From: Marko Kreen <markokr(at)gmail(dot)com>
To: Shigeru Hanada <shigeru(dot)hanada(at)gmail(dot)com>
Cc: Kyotaro HORIGUCHI <horiguchi(dot)kyotaro(at)oss(dot)ntt(dot)co(dot)jp>, mmoncure(at)gmail(dot)com, pgsql-hackers(at)postgresql(dot)org, greg(at)2ndquadrant(dot)com
Subject: Re: Speed dblink using alternate libpq tuple storage
Date: 2012-02-07 14:44:09
Message-ID: 20120207144409.GA26763@gmail.com
Views: Raw Message | Whole Thread | Download mbox | Resend email
Thread:
Lists: pgsql-hackers

On Tue, Feb 07, 2012 at 07:25:14PM +0900, Shigeru Hanada wrote:
> (2012/02/02 23:30), Marko Kreen wrote:
> > On Thu, Feb 02, 2012 at 04:51:37PM +0900, Kyotaro HORIGUCHI wrote:
> >> Hello, This is new version of dblink.c
> >>
> >> - Memory is properly freed when realloc returns NULL in storeHandler().
> >>
> >> - The bug that free() in finishStoreInfo() will be fed with
> >> garbage pointer when malloc for sinfo->valbuflen fails is
> >> fixed.
> >
> > Thanks, merged. I also did some minor coding style cleanups.
> >
> > Tagging it Ready For Committer. I don't see any notable
> > issues with the patch anymore.
> >
> > There is some potential for experimenting with more aggressive
> > optimizations on dblink side, but I'd like to get a nod from
> > a committer for libpq changes first.
>
> I tried to use this feature in pgsql_fdw patch, and found some small issues.
>
> - Typos
> - mes -> msg
> - funcion -> function
> - overritten -> overwritten
> - costom -> custom

Fixed.

> - What is the right (or recommended) way to prevent from throwing
> exceptoin in row-processor callback function? When author should use
> PG_TRY block to catch exception in the callback function?

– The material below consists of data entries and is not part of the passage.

Relaxed structures from a DFT study of interstitial H near the interface of amorphous HfO2 on amorphous InGa3Zn2O8

They can include metastable forms and reference structures, such as a clean host or a free molecule. Learned potentials proposed many of the starting structures, and made any amorphous part.

A periodic cell (Ga30Hf40In10O160Zn20), relaxed in r2SCAN:
260
Lattice="11 0 0 0 11 0 0 0 25.96" pbc="T T T"
O 6.136 8.646 0.047
Ga 0.8 4.907 0.224
O 0.56 1.339 0.38
Ga 1.781 9.473 0.528
O 4.164 0.037 0.634
O 4.395 5.862 0.742
O 0.37 8.291 0.815
O 10.216 5.939 0.91
Zn 4.721 1.909 0.959
O 3.358 8.5 0.992
In 9.651 2.44 1.098
O 8.15 9.829 1.081
O 7.252 6.247 1.643
Zn 7.374 0.564 1.72
Zn 7.112 8.273 1.745
O 1.684 5.6 1.755
Ga 4.435 9.785 2.003
In 10.005 9.839 2.003
O 1.126 10.461 2
Ga 1.357 1.38 2.14
O 3.084 2.115 2.125
O 8.482 3.797 2.288
Zn 5.587 5.604 2.307
Ga 0.218 6.932 2.313
O 0.39 3.022 2.363
O 5.933 1.71 2.546
O 9.282 0.871 2.555
Zn 2.635 3.928 2.597
Ga 8.825 5.63 2.573
O 9.355 7.799 2.558
O 6.187 10.053 2.646
In 3.145 6.855 2.674
O 5.079 7.665 2.993
O 1.471 7.999 3.215
Zn 7.102 3.009 3.315
O 4.227 4.84 3.396
O 3.462 10.304 3.485
O 10.492 5.678 3.559
Zn 4.177 1.199 3.662
Ga 1.575 9.825 3.836
Ga 0.153 4.022 3.909
O 1.158 0.821 4.112
O 10.32 9.753 4.169
O 8.041 6.12 4.274
Ga 6.697 10.471 4.35
O 1.875 4.068 4.496
In 9.996 0.856 4.633
In 9.075 7.988 4.626
Ga 5.538 7.725 4.751
O 3.094 6.614 4.92
O 7.083 8.761 4.929
O 6.637 3.529 5.039
O 10.164 2.991 5.077
O 7.976 0.552 5.157
O 3.696 2.226 5.185
Ga 3.424 4.806 5.2
O 5.499 0.21 5.538
Ga 7.233 5.139 5.568
O 1.697 9.334 5.653
O 5.777 6.252 5.777
In 1.956 1.44 5.984
Ga 2.637 7.858 6.123
Zn 5.183 2.855 6.171
O 4.476 8.507 6.254
O 10.917 0.458 6.65
O 9.772 7.963 6.551
Zn 0.038 9.439 6.69
Ga 7.129 0.558 6.849
Ga 10.509 3.493 6.823
Ga 4.584 10.264 6.821
O 4.089 4.417 6.891
O 8.026 5.121 7.244
O 10.627 5.272 7.173
O 1.211 2.893 7.266
O 3.051 0.107 7.354
Zn 5.652 7.204 7.417
O 6.399 2.138 7.504
Ga 9.193 6.575 7.626
O 9.349 2.482 7.819
O 2.015 7.404 7.773
O 8.47 10.709 7.888
O 6.023 10.352 7.992
O 7.436 7.546 8.225
Ga 9.959 0.754 8.26
Zn 0.958 5.837 8.341
In 7.726 3.52 8.645
O 0.46 9.786 8.677
Ga 4.207 4.634 8.779
Ga 7.554 9.326 8.807
Ga 2.242 10.351 8.847
O 4.56 6.63 8.9
Zn 1.759 2.65 9.018
Zn 5.426 1.578 9.108
O 3.788 2.832 9.177
O 10.237 6.846 9.254
O 6.039 4.575 9.507
Ga 2.882 7.38 9.454
O 3.543 9.179 9.474
O 2.404 5.426 9.626
O 1.95 0.77 9.944
Ga 10.78 8.661 10.011
O 9.911 0.98 10.129
O 7.137 2.021 10.091
In 6.357 6.59 10.142
O 8.993 9.245 10.151
O 6.426 8.886 10.357
O 8.855 4.139 10.483
O 4.811 0.592 10.593
O 1.415 7.841 10.618
Ga 9.554 5.849 10.717
Ga 4.83 9.797 10.733
O 1.148 3.115 10.765
Ga 8.273 0.902 11.016
Zn 0.52 0.413 11.151
In 3.35 1.952 11.178
O 8.126 6.834 11.191
Ga 1.872 4.764 11.436
Zn 7.237 3.462 11.549
O 3.579 3.985 11.692
O 10.998 5.298 11.693
Ga 7.948 8.789 11.668
O 5.12 6.67 11.831
O 0.129 9.586 11.868
In 10.273 3.1 11.995
O 7.639 10.65 12.198
O 4.521 9.309 12.427
O 8.339 2.066 12.509
Ga 4.753 5.056 12.515
Ga 1.165 8.025 12.503
O 0.02 1.281 12.832
O 2.137 6.309 12.826
O 2.875 0.923 12.911
O 6.253 4.117 12.975
Zn 5.726 7.988 13.21
O 1.335 3.716 13.325
O 10.605 7.384 13.388
O 7.615 8.232 13.367
Zn 10.399 10.393 13.464
Zn 3.47 10.196 13.664
O 9.738 4.156 13.804
Hf 0.264 5.495 13.864
Hf 7.424 0.798 14.082
Hf 1.608 1.936 14.086
O 2.121 8.61 14.066
O 4.314 5.244 14.358
Zn 8.951 7.453 14.528
O 5.743 2.017 14.706
Hf 3.185 6.913 14.713
O 8.94 10.67 14.716
Hf 5.738 4.007 15.046
O 4.931 7.928 14.967
O 0.546 10.778 15.046
O 8.481 2.126 15.332
O 6.124 10.606 15.254
O 1.671 5.656 15.365
O 3.07 2.448 15.488
O 3.298 10.582 15.537
O 7.332 5.055 15.577
O 10.076 5.943 15.595
O 0.441 2.182 15.739
Hf 9.133 4.082 15.798
Hf 9.965 0.849 16.087
Hf 4.615 0.979 16.118
O 7.965 7.884 16.137
Hf 1.567 9.454 16.164
Hf 6.178 8.863 16.412
O 2.714 7.676 16.596
O 10.995 8.103 16.686
O 5.411 3.961 17.034
O 10.962 4.112 17.04
Hf 1.842 2.989 17.138
Hf 0.684 6.201 17.069
O 10.135 10.387 17.485
O 5.971 1.234 17.6
O 5.489 7.198 17.553
O 8.441 4.276 17.712
Hf 9.139 8.5 17.727
Hf 6.852 5.628 17.801
O 9.539 1.844 17.861
O 3.505 1.88 17.885
O 4.944 9.742 17.883
O 7.495 9.702 17.876
O 2.148 10.099 17.899
O 2.192 4.825 18.001
Hf 3.702 8.095 18.424
O 1.052 1.781 18.548
O 8.24 6.854 18.669
Hf 5.282 2.85 18.809
Hf 10.058 3.657 18.892
O 10.752 5.768 18.886
O 1.67 7.512 18.957
Hf 10.104 0.439 19.234
Hf 6.416 10.956 19.19
Hf 2.687 0.511 19.323
O 6.09 4.775 19.429
O 10.15 8.428 19.513
O 3.851 6.471 19.667
O 6.926 2.11 19.799
Hf 1.795 5.626 19.902
O 4.638 0.957 19.974
O 3.287 9.443 20.066
O 8.377 10.816 20.064
O 0.794 10.788 20.178
O 0.732 3.919 20.306
O 8.86 4.538 20.264
Hf 9.468 6.515 20.437
O 9.873 2.093 20.453
O 4.199 3.463 20.452
Hf 0.982 8.765 20.471
O 6.138 9.767 20.894
O 2.36 1.637 21.125
Hf 4.746 5.349 21.184
O 0.425 6.788 21.242
Hf 7.607 3.283 21.284
O 8.05 7.695 21.302
Hf 0.557 2.329 21.539
O 2.674 5.564 21.723
Hf 8.092 9.663 21.752
Hf 4.369 9.069 21.86
O 10.266 9.445 21.87
Hf 4.194 2.058 22.019
O 6.641 4.933 21.997
O 5.285 7.202 22.02
O 2.318 8.413 22.077
O 4.221 0.002 22.497
O 6.208 2.189 22.513
O 9.152 5.749 22.467
O 8.693 2.847 22.938
Hf 7.232 6.71 22.936
O 4.258 4.017 22.96
Hf 1.66 6.751 23.049
O 0.475 3.523 23.135
O 0.413 1.003 23.226
O 8.618 10.868 23.343
O 7.136 8.756 23.438
Hf 10.719 10.152 23.634
Hf 9.655 4.405 23.86
O 0.471 8.229 23.918
O 3.152 1.771 24.022
O 4.202 8.955 24.005
Hf 7.074 2.245 24.409
O 3.112 6.385 24.397
O 0.319 5.813 24.493
O 5.799 6.053 24.533
Hf 3.921 10.905 24.531
O 6.043 0.371 24.68
Hf 1.24 2.213 24.691
O 8.466 6.663 24.702
Hf 4.122 4.535 24.847
O 1.882 10.372 24.911
O 7.997 3.99 25.035
Hf 7.545 10.002 25.013
O 9.575 9.365 25.105
Hf 10.218 7.422 25.287
Hf 4.601 7.519 25.391
O 5.435 3.064 25.511
O 10.634 3.536 25.548
O 2.296 3.876 25.533
Zn 7.252 5.545 25.821
O 8.144 1.309 25.912

A periodic cell (Ga60HHf80In20O320Zn40, charge +1), relaxed in HSE06:
521
Lattice="11 11 0 -11 11 0 0 0 25.96" pbc="T T T"
O -4.785 8.424 0.033
O 6.281 8.382 0.024
O -2.808 12.332 0.01
Ga 0.86 4.836 0.144
Ga 0.864 15.849 0.181
O 0.647 1.337 0.389
O 0.627 12.342 0.431
O 4.434 5.842 0.624
Ga -9.206 9.358 0.56
Ga 1.795 9.381 0.552
O -6.732 10.976 0.66
O 4.293 11.011 0.658
O 4.494 16.749 0.744
O -0.697 5.85 0.92
O 0.416 8.161 0.89
O -7.576 8.45 0.915
O 3.437 8.502 0.868
Zn -6.325 12.892 0.893
O 0.475 19.091 0.852
Zn 4.77 12.902 0.987
O -0.738 16.849 0.968
In -1.242 2.433 1.093
In -1.229 13.399 1.133
H -4.226 14.01 1.214
O -3.234 9.884 1.31
O 7.705 9.978 1.303
O 1.828 5.484 1.638
O -3.822 5.832 1.695
Zn 7.293 11.863 1.695
O 1.821 16.499 1.675
Zn -3.931 7.934 1.768
Zn 7.047 7.952 1.799
In -1.171 9.72 1.814
In 9.77 9.803 1.828
Zn -3.63 11.74 1.762
O -3.871 16.774 1.811
O -9.944 10.371 1.959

When it calls backend functions that can throw exceptions?
As all handlers running in backend will want to convert data
to Datums, that means "always wrap handler code in PG_TRY"?

Although it seems we could allow exceptions, at least when we are
speaking of Postgres backend, as the connection and result are
internally consistent state when the handler is called, and the
partial PGresult is stored under PGconn->result. Even the
connection is in consistent state, as the row packet is
fully processed.

So we have 3 variants, all work, but which one do we want to support?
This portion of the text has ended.